> [Problem statement]
Nothing below is to be printed except the lines between the line holding "NiSi (Pmmn) |" and the line holding "Pt3TiTeSe7 (Cm), +1.6%", inclusive, each exactly as it appears.

> [Data for the task]

tetragonal CaNi₅Ge₃ [No. 127]; r2SCAN meta-GGA; worst-axis resistivity scaling figure of merit ρ0 × λ: 49.5 ×10⁻¹⁶ Ω m²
DFT results

Ba<sub>2</sub>IrAu (R3m), biaxially strained by +1.2% in the (0001) plane | r2SCAN | lattice constant a 4.652 Å | lattice constant c 25.30 Å | density 6.977 g/cm³ | mean distance to the nearest neighbour 3.018 Å | shortest distance from Au to its first shell of neighbours 2.686 Å | longest distance from Au to its first shell of neighbours 2.686 Å
MgV<sub>5</sub>O<sub>12</sub> (C2), ε_[100] = +2%, uniaxial | HSE06 | lattice constant a 10.20 Å | lattice constant b 8.960 Å | lattice constant c 5.774 Å | density 3.181 g/cm³ | mean distance to the nearest neighbour 1.716 Å | shortest distance from Mg to its first shell of neighbours 2.066 Å
YbPd<sub>2</sub>Pt (P4/mmm), biaxially strained by +1.6% in the (001) plane | r2SCAN | lattice constant a 4.169 Å | density 14.09 g/cm³ | longest distance from Yb to its first shell of neighbours 2.948 Å | strain normal to the (001) plane -1.920 %
PtTi (P2<sub>1</sub>3) | PBEsol | lattice constant a 5.010 Å | density 12.83 g/cm³ | mean distance to the nearest neighbour 2.658 Å | shortest distance from Pt to another atom 2.658 Å
NiSi (Pmmn) | r2SCAN | lattice constant a 2.968 Å | lattice constant b 3.267 Å | lattice constant c 4.668 Å | density 6.368 g/cm³ | mean distance to the nearest neighbour 2.333 Å | shortest distance from Ni to its first shell of neighbours 2.333 Å; vs measured: a = 3.027 Å (powder XRD, on the paper's own axes); NiSi (Pnma): density = 5.92 g/cm³
V2IrNi2Si4 (P3m1), -1% uniaxial strain along [0001] | PBEsol | lattice constant a 3.840 Å | lattice constant c 9.885 Å | density 6.889 g/cm³ | mean distance to the nearest neighbour 2.355 Å | shortest distance from Ni to its first shell of neighbours 2.318 Å | longest distance from Ni to its first shell of neighbours 2.403 Å
CIF3 (Cmc21) | HSE06+D3 (remark: doubtful: two programs disagree under rev-vdW-DF2) | lattice constant a 8.088 Å | lattice constant b 10.79 Å | lattice constant c 4.922 Å
Pt3TiTeSe7 (Cm), +1.6% biaxial strain in the (001) plane | r2SCAN+D3(BJ) | lattice constant a 11.80 Å | lattice constant b 7.508 Å | lattice constant c 8.375 Å | density 7.867 g/cm³ | mean distance to the nearest neighbour 2.499 Å | shortest distance from Te to its first shell of neighbours 2.647 Å
Ga7P2Bi2Sb3 (R3m) | r2SCAN | lattice constant a 4.247 Å | lattice constant c 72.97 Å | density 5.827 g/cm³ | mean distance to the nearest neighbour 2.543 Å | shortest distance from Sb to its first shell of neighbours 2.618 Å | longest distance from Sb to its first shell of neighbours 2.667 Å
Na<sub>2</sub>TeF<sub>6</sub> (P312) | r2SCAN | lattice constant a 5.730 Å | lattice constant c 4.677 Å | density 3.591 g/cm³ | mean distance to the nearest neighbour 2.132 Å
Ca<sub>2</sub>Cd<sub>3</sub>Cu<sub>2</sub> (C2/m), biaxially strained by -1.6% in the (001) plane | r2SCAN | lattice constant a 10.09 Å | lattice constant b 4.289 Å | lattice constant c 7.560 Å | density 6.040 g/cm³ | mean distance to the nearest neighbour 2.767 Å | shortest distance from Cd to its first shell of neighbours 2.677 Å
MgZnHg<sub>2</sub>Te<sub>4</sub> (I-42m), biaxially strained by +3% in the (001) plane | HSE06 | lattice constant a 6.644 Å | lattice constant c 12.28 Å | density 6.133 g/cm³ | mean distance to the nearest neighbour 2.749 Å | shortest distance from Zn to its first shell of neighbours 2.691 Å | longest distance from Zn to its first shell of neighbours 2.691 Å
1. gas-phase reaction HfCl3(StBu) → HfCl3 + StBu: a collision-limit estimate on ωB97M(2)//PBE0-D3(BJ) (remark: not checked against measurements) upper-bound log10 k(p→∞) at 200 °C, with k in s⁻¹ -23.1, upper-bound log10 k(p→∞) at 300 °C, with k in s⁻¹ -15.7, upper-bound log10 k(p→∞) at 400 °C, with k in s⁻¹ -10.5
2. gas-phase reaction GeMe3(CF3) → GeMe2(CF3) + Me: a collision-limit estimate on r²SCAN-D4//PBE0-D3(BJ) (remark: not checked against measurements) upper-bound log10 k(p→∞) at 200 °C, with k in s⁻¹ -15.8, upper-bound log10 k(p→∞) at 300 °C, with k in s⁻¹ -9.8, upper-bound log10 k(p→∞) at 400 °C, with k in s⁻¹ -5.5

First-principles data

| formula | space group | system | method | remark | result |
|---|---|---|---|---|---|
| ordered HgS₀.₆Se₀.₄ | I4̄m2 | - | Stillinger-Weber (force field) | - | volume 26.3 Å³/atom |
| CrNbS₄ | - | two-dimensional crystal | DFT (PBE) | not the ground state | magnetic moment 0.46 μB/atom |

> [Exercise solution]
NiSi (Pmmn) | r2SCAN | lattice constant a 2.968 Å | lattice constant b 3.267 Å | lattice constant c 4.668 Å | density 6.368 g/cm³ | mean distance to the nearest neighbour 2.333 Å | shortest distance from Ni to its first shell of neighbours 2.333 Å; vs measured: a = 3.027 Å (powder XRD, on the paper's own axes); NiSi (Pnma): density = 5.92 g/cm³
V2IrNi2Si4 (P3m1), -1% uniaxial strain along [0001] | PBEsol | lattice constant a 3.840 Å | lattice constant c 9.885 Å | density 6.889 g/cm³ | mean distance to the nearest neighbour 2.355 Å | shortest distance from Ni to its first shell of neighbours 2.318 Å | longest distance from Ni to its first shell of neighbours 2.403 Å
CIF3 (Cmc21) | HSE06+D3 (remark: doubtful: two programs disagree under rev-vdW-DF2) | lattice constant a 8.088 Å | lattice constant b 10.79 Å | lattice constant c 4.922 Å
Pt3TiTeSe7 (Cm), +1.6% biaxial strain in the (001) plane | r2SCAN+D3(BJ) | lattice constant a 11.80 Å | lattice constant b 7.508 Å | lattice constant c 8.375 Å | density 7.867 g/cm³ | mean distance to the nearest neighbour 2.499 Å | shortest distance from Te to its first shell of neighbours 2.647 Å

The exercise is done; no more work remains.